I had an interesting discussion the other day. Let me just start off by saying that I feel pretty strongly anti-censorship and would never advocate the banning of books. But I was speaking with a friend about the second Twilight installment and how uncomfortable it made me. At the beginning, Vampire Edward leaves Bella, after which she spends a year putting herself in all kinds of danger just to bring him back. She actually comes close to killing herself so he’ll come back to her. That is not OK with me. I said to my friend, “I’m afraid that teen girls will look at Bella as a role model and see this as an ideal relationship,” and it seemed to me that this was a story that could do real damage to readers.
The content that we deem dangerous varies: for some of us it’s sex or drugs or a certain 4-letter word, and sometimes it’s stories that just aren’t in line with our values, whether they be feminist, religious, political, etc. I think that ultimately the instinct to protect young readers is one we all share, and it is fundamentally a good instinct: it’s because we care.
And that’s why, for me, Banned Books Week is not just about celebrating our favorite banned books (although…The Giver! Harry Potter! every single Goosebumps book!) but the books that were banned that maybe we don’t love so much, those that we even find troubling. This is a week to remind ourselves once again that books are complex, and people are complex, and there’s no predicting all the magical ways that a book will change the person who picks it up.
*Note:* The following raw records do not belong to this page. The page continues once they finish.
DFT results

cubic chromium(III) nitride; r2SCANh; C$_{33}$: 634 GPa; C$_{44}$: 176 GPa; C$_{66}$: 176 GPa
tetragonal zircon BiVO4 in I41/amd; revPBE; C$_{33}$: 249 GPa; C$_{44}$: 33.8 GPa; C$_{66}$: 12.0 GPa
γ'-MoC in P63/mmc; GGA-PBE; C$_{33}$: 475 GPa; C$_{44}$: 165 GPa; C$_{66}$: 177 GPa
orthorhombic cadmium monoantimonide in No. 61; PBE+D3; C$_{33}$: 71.5 GPa; C$_{44}$: 11.5 GPa; C$_{66}$: 19.8 GPa
cubic lithium iodide in No. 225; PBE0; C$_{33}$: 34.4 GPa; C$_{44}$: 15.2 GPa; C$_{66}$: 15.2 GPa; vs observed: C44 14.07 GPa (NaCl structure, single crystal, 298 K, adiabatic, ultrasonic)
brownmillerite dicalcium ferrite; r2SCAN+rVV10; C$_{33}$: 230 GPa; C$_{44}$: 67.3 GPa; C$_{66}$: 64.2 GPa
TiOCl in Pmmn; DFT-LDA; C$_{33}$: 33.0 GPa; C$_{44}$: 15.7 GPa; C$_{66}$: 50.0 GPa
rock-salt tantalum(IV) carbide in No. 225; r2SCAN0; C$_{33}$: 827 GPa; C$_{44}$: 205 GPa; C$_{66}$: 205 GPa; vs observed: C44 190 GPa (B1, single crystal, neutron data)
orthorhombic CeRhAs in No. 62; OFR2; C$_{33}$: 224 GPa; C$_{44}$: 30.4 GPa; C$_{66}$: 39.7 GPa
tetragonal lutetium lithium fluoride in No. 88; B3LYP; C$_{33}$: 168 GPa; C$_{44}$: 41.8 GPa; C$_{66}$: 27.8 GPa
cubic Laves phase cerium dialuminide; vdW-DF3-opt2; C$_{33}$: 160 GPa; C$_{44}$: 40.2 GPa; C$_{66}$: 40.2 GPa
orthorhombic cobalt monophosphide; vdW-DF2; C$_{33}$: 208 GPa; C$_{44}$: 75.0 GPa; C$_{66}$: 73.4 GPa
zinc-blende aluminum monophosphide; BEEF-vdW; C$_{33}$: 128 GPa; C$_{44}$: 63.3 GPa; C$_{66}$: 63.3 GPa
delafossite CoPdO2 in R-3m; rVV10; C$_{33}$: 498 GPa; C$_{44}$: 56.0 GPa; C$_{66}$: 92.0 GPa
211 MAX phase Ta$_2$AlC; revPBE; C$_{33}$: 319 GPa; C$_{44}$: 148 GPa; C$_{66}$: 110 GPa
α-hafnium metal; DFT-LDA; C$_{33}$: 215 GPa; C$_{44}$: 46.4 GPa; C$_{66}$: 57.0 GPa; vs observed: C33 203.5 GPa (hcp, single crystal, 73 K, contains 4.1 mass% Zr), C44 55.7 GPa (hcp, 298 K), C66 52 GPa (single crystal, 298 K)
rock-salt LiBr in Fm-3m; HSE; C$_{33}$: 44.0 GPa; C$_{44}$: 20.5 GPa; C$_{66}$: 20.5 GPa; vs observed: C44 19.1 GPa (single crystal, 298 K)
tetragonal tungsten silicide in No. 139; optB88-vdW; C$_{33}$: 502 GPa; C$_{44}$: 187 GPa; C$_{66}$: 189 GPa; vs observed: C33 552.3 GPa, C44 211.6 GPa, C66 217.5 GPa
germanium; DFT-LDA; C$_{33}$: 122 GPa; C$_{44}$: 63.5 GPa; C$_{66}$: 63.5 GPa; vs observed: C44 67.1 GPa (at room temperature, by ultrasonic waves, on a single crystal)
hexagonal close-packed lutecium; revPBE; C$_{33}$: 87.7 GPa; C$_{44}$: 28.0 GPa; C$_{66}$: 29.2 GPa; vs observed: C33 80.86 GPa (single crystal, ultrasonic), C44 26.79 GPa (hcp, single crystal, 300 K), C66 29.12 GPa (hcp, single crystal, 77.2 K)
ordered chalcopyrite zinc tin diphosphide; r2SCAN0; C$_{33}$: 122 GPa; C$_{44}$: 59.7 GPa; C$_{66}$: 58.9 GPa
CePO4 in P21/c; GGA-PBEsol; C$_{33}$: 180 GPa; C$_{44}$: 49.3 GPa; C$_{66}$: 44.8 GPa
cubic strontium difluoride in No. 225; OFR2; C$_{33}$: 132 GPa; C$_{44}$: 39.0 GPa; C$_{66}$: 39.0 GPa; vs observed: C44 31.9 GPa (single crystal, 298 K, adiabatic)
chalcopyrite ZnGeAs2 in I-42d; MS2; C$_{33}$: 110 GPa; C$_{44}$: 57.6 GPa; C$_{66}$: 56.6 GPa
orthorhombic CuSe$_3$Br in No. 53; DFT-LDA; C$_{33}$: 76.7 GPa; C$_{44}$: 17.2 GPa; C$_{66}$: 12.3 GPa
rock-salt NbC in Fm-3m; HSEsol; C$_{33}$: 775 GPa; C$_{44}$: 199 GPa; C$_{66}$: 199 GPa; vs observed: C44 150 GPa (rock salt, single crystal)
cubic europous oxide in No. 225; HSEsol; C$_{33}$: 208 GPa; C$_{44}$: 57.0 GPa; C$_{66}$: 57.0 GPa; vs observed: C44 54.2 GPa (single crystal, 78 K, ultrasonic velocities)
zircon-type holmium vanadate; GGA-PBE; C$_{33}$: 301 GPa; C$_{44}$: 45.3 GPa; C$_{66}$: 19.6 GPa; vs observed: C33 310.5 GPa, C44 48.5 GPa, C66 16.1 GPa
cubic RbBH4 in F-43m; RPBE; C$_{33}$: 17.5 GPa; C$_{44}$: 4.9 GPa; C$_{66}$: 4.9 GPa
TbN in Fm-3m; GGA-PBE; C$_{33}$: 326 GPa; C$_{44}$: 118 GPa; C$_{66}$: 118 GPa
NaCl-type hafnium(IV) carbide; r2SCAN+D4; C$_{33}$: 528 GPa; C$_{44}$: 190 GPa; C$_{66}$: 190 GPa; vs observed: C44 180 GPa (B1 NaCl, 298 K)
cubic europium in No. 229; GGA-PBEsol; C$_{33}$: 20.0 GPa; C$_{44}$: 19.9 GPa; C$_{66}$: 19.9 GPa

I am grateful that Twilight has turned so many people into readers, and it deserves a place in every young adult collection. And I’m also grateful for all the books that have meant so much to me that other people saw fit to leave in libraries and bookstores when they personally didn’t agree with them or like them. Keeping some books accessible requires courage, and that’s the courage I celebrate this week. What books are you celebrating, even though they’re not your favorites?
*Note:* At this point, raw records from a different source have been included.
crystal, symmetry, case, theory, remark, result
(001) SnF₄ surface, -, "top Sn atom (originally bonded to 6 F), 1.65 nm² cell", r2SCAN+rVV10, -, atomic charge of Sn from Bader analysis 2.87 e; shortest bond distance from the Sn atom to the surface 2.03 Å
the reaction Ti(N(CH3)2)4* → Ti(CH3NCH2)(N(CH3)2)3* + H* on Si-terminated C54-TiSi2(111), -, -, harmonic transition-state theory on RPBE//rev-vdW-DF2, "the barrier may be too low, as DFT didn't follow the whole path; the reactant is unbound in this method, so this means little", log10 of the forward rate constant in s⁻¹ at 200 °C -1.0; log10 of the forward rate constant in s⁻¹ at 300 °C 1.3; log10 of the forward rate constant in s⁻¹ at 400 °C 3.0
Hf₂NiP, "P2₁/m, #11", "r2SCAN structure, axes b < a < c", r2SCAN+SOC + Boltzmann transport with a constant mean free path, the same calculation in r2SCAN missed its lab check; so anisotropic that a polycrystal's value can lie far from the mean, apparent carrier concentration from the magnitude of the mean Hall coefficient at 295 K 2.41 ×10²² cm⁻³; Hall-effect mobility at 295 K per nm of carrier mean free path 1.34 cm²/Vs
gaseous TiH(NHMe)2, -, name: hydridobis(methylamido)titanium, ωB97M-V//ωB97X-D3(BJ), not checked against measurements, first adiabatic ionization energy 6.62 eV
sublimation 1/2 Ga2(C2H6NO)2(Me)4(s) → GaC4H12NO(g) (C2H6NO has SMILES CN(C)[O-]), -, "molecular crystal, space group P21/c, 2 formula units per primitive cell", rev-vdW-DF2, "this method missed its lab check on differences between like compounds; probably too high, as the crystal has no thermal expansion or disorder", entropy of sublimation at 298 K and 1 bar 222 J/(mol K)
Nb, "Im3̄m, #229", "unsupported (110) film with a thickness of 3.05 nm, made, 13 atomic layers", PBEsol on rescaled r2SCAN geometries, -, Fermi-level DOS per atom 1.40 states/(eV atom)
interstitial H in amorphous In-Zn oxide (In:Zn = 1:2), -, "156-atom sample no. 7, Fermi level at the conduction band minimum, against ½H2", hybrid DFT (HSE06), a learned potential made the glass; not checked against measurements; corrected for the glass's own relaxation, "site-minimum formation energy, charge +1 -1.25 eV"
Ta(NH₂)Cl₄ adsorbed on the nitrogen-terminated (101̄1) face of epsilon-phase TaN, -, -, rev-vdW-DF2, "a bond is so stretched that an adsorbate may be little more than its pieces; some starts fell apart, so it may be short-lived", net charge of the adsorbed species by Bader analysis -0.94 e; change in work function due to adsorption of one adsorbate per 1.12 nm² 0.78 eV; harmonic ν_max of the adsorbate 3390 cm^-1
Cl-covered Si(001)-2×1, -, "neutral S atom on Si's site, 2.36 nm² cell", HSE06-D3(BJ)//r2SCAN+rVV10, r2SCAN+rVV10 missed its lab check; its electronic state is in doubt, "segregation energy from the ninth atomic layer to the top atomic layer, with that site's Cl gone to the gas as ½ Cl2 (negative if favourable) 0.23 eV"
aqueous cleavage of the Si-O bond of SiH2(SiH3)-OH (a cluster model of silicon) by HF2⁻, -, "3 further explicit waters, etchant at 1 mol/L, associative path", PBE0-D3(BJ)/SMD//B3LYP-D4, this method missed its lab check; the change with temperature is unreliable, log10 of the Eyring rate constant per bond (s⁻¹) at 80 °C and 1 M etchant 2.8
"hydroxylated monoclinic HfO2(-111), with 2.3 terminal OH and 2.3 bridging OH per nm²", -, "surface Hf atom (bonded to 6 O, and to Br of the adsorbate; 2.0 Å below the adsorbate-free surface's top heavy atom) beside reacted HBr (split into Br (on Hf) and H (on O)), coverage 0.76 per nm²", r2SCAN ΔSCF on r2SCAN+rVV10 geometries, "its lab check passed, but had no case like this; other products may be lower; less sure for a transition metal in a compound", "XPS chemical shift of Hf 4f7/2 from the substrate component 0.15 eV; initial-state term of ΔEB(Hf 4f7/2) relative to the substrate line 0.15 eV; Hf 4f7/2 XPS shift due to final-state effects, measured from the substrate's own peak 0.00 eV"
polar orthorhombic (Pca21) Hf0.5Zr0.5O2 with Sn on 6.25% of the cation sites, -, "(111) film at 0% biaxial strain, one quasi-random Hf15Zr15Sn2O64 cell, single domain, axis 1 the long one and 3 along the polarization as counted from fluorite", DFT (LDA), not checked against measurements, "effective piezoelectric coefficient d33,f of a clamped film along the film normal -1.93 pm/V"
Fe⁺ + NO + 2e⁻ product channel in the electron ionization of gas-phase Fe(NO), -, -, PBE0-D3(BJ)//ωB97X-D3(BJ), not checked against measurements; a ground state's spin is unsure, 0 K thermochemical threshold energy 9.02 eV
surface reaction Mo(CH₃)Cl₃_ads → MoCl₃_ads + CH₃_ads over Mo(111), -, -, harmonic transition-state theory on rev-vdW-DF2, "this method missed its lab check on barriers; only an estimate, as no saddle converged; further bonds break past the saddle", "log10 of the forward rate constant in s⁻¹ at 200 °C 12.9; log10 of the forward rate constant in s⁻¹ at 300 °C 12.9; log10 of the forward rate constant in s⁻¹ at 400 °C 12.9; log10(k_rev/s⁻¹) at 300 °C, per site at unit coverages 7.5"
hexagonal La₂O₃, "P3̄m1, #164", "substitutional Cu on the La site, in its lowest form at each charge", DFT (r2SCAN), not checked against measurements, (−2/−1) thermodynamic transition level above the valence band edge 1.85 eV; pressure coefficient of the (-1/-2) charge transition level with respect to the valence band edge 62 meV/GPa; pressure coefficient of EC − ε(-1/-2) -60 meV/GPa
Rh(211) surface with an ethylcyclopentadienyl adlayer, -, 1.07 nm² cell, optB88-vdW//rev-vdW-DF2, "not checked against measurements; a forced packing, past saturation", "ΔEf per adsorbate at 4.7 nm^-2 vs. CH₄(g) and H₂(g), mean 6.31 eV"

And…TRIVIA! Can you guess which Lee & Low title has been challenged? First person to guess correctly in the comments below wins a copy.
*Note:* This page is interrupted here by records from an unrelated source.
First-principles data

* TbHoCl3 (C2/m): r2SCAN+rVV10 shifted to the HSE06 gap refractive index at long wavelengths 2.69, electronic permittivity 7.21, refractive index at 589 nm 2.75, birefringence at long wavelengths 0.205, birefringence at 589 nm 1.939, onset of direct absorption at 1 per μm 1.40 eV
* V2O3F3 (P1, no. 1): r2SCAN+U shifted to the HSE06 gap refractive index at long wavelengths 2.08, electronic permittivity 4.32, refractive index at 589 nm 2.22, birefringence at long wavelengths 0.236, birefringence at 589 nm 0.302, onset of direct absorption at 1 per μm 2.56 eV
* Al2AgTe3I (Cm, no. 8): r2SCAN+rVV10 shifted to the HSE06 gap refractive index at long wavelengths 2.52, electronic permittivity 6.33, refractive index at 589 nm 2.74, birefringence at long wavelengths 0.027, birefringence at 589 nm 0.047, onset of direct absorption at 1 per μm 2.46 eV
* CoBF5 (C2/c, no. 15): r2SCAN+U shifted to the HSE06 gap refractive index at long wavelengths 1.38, electronic permittivity 1.92, refractive index at 589 nm 1.39, birefringence at long wavelengths 0.036, birefringence at 589 nm 0.039, Abbe number 93
* CeGa3B4O12 (R32, no. 155): r2SCAN+U shifted to the HSE06 gap refractive index at long wavelengths 1.73, electronic permittivity 3.01, refractive index at 589 nm 1.75, birefringence at long wavelengths 0.056, birefringence at 589 nm 0.058, Abbe number 81
* K2Cs3P4 (C2/m, no. 12): r2SCAN+rVV10 shifted to the HSE06 gap refractive index at long wavelengths 2.75, electronic permittivity 7.56, refractive index at 589 nm 2.46, birefringence at long wavelengths 0.746, birefringence at 589 nm 0.458, onset of direct absorption at 1 per μm 0.89 eV
* Pb2TlBrF4 (P4/mmm, no. 123): r2SCAN shifted to the HSE06 gap refractive index at long wavelengths 1.97, electronic permittivity 3.87, refractive index at 589 nm 2.03, birefringence at long wavelengths 0.054, birefringence at 589 nm 0.063, Abbe number 21
* Cs3OCl (Pnma, no. 62): r2SCAN+rVV10 shifted to the HSE06 gap refractive index at long wavelengths 1.80, electronic permittivity 3.25, refractive index at 589 nm 1.86, birefringence at long wavelengths 0.028, birefringence at 589 nm 0.035, Abbe number 19
* W3RbCl9 (P-3, no. 147): r2SCAN+U shifted to the HSE06 gap refractive index at long wavelengths 2.19, electronic permittivity 4.81, refractive index at 589 nm 2.46, birefringence at long wavelengths 0.056, birefringence at 589 nm 0.317, onset of direct absorption at 1 per μm 1.55 eV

Hint: It was published before 2000, and the topic falls under American History.
4 thoughts on “What I’m Celebrating for Banned Books Week”
Is it “Frederick Douglass: the Last Day of Slavery”?
Hi A. Connolly,
That’s actually not the one (or at least it has never been challenged as far as I know) but since you took a guess, email me your address at hehrlich[at]leeandlow[dot]com I’ll be happy to send you a copy of our most challenged book, which I’ll be posting later on today!
Why was the book challenged?
Apparently BASEBALL SAVED US was challenged because of the use of the word “Jap.” Though it is used in the historical context of the book and not condoned.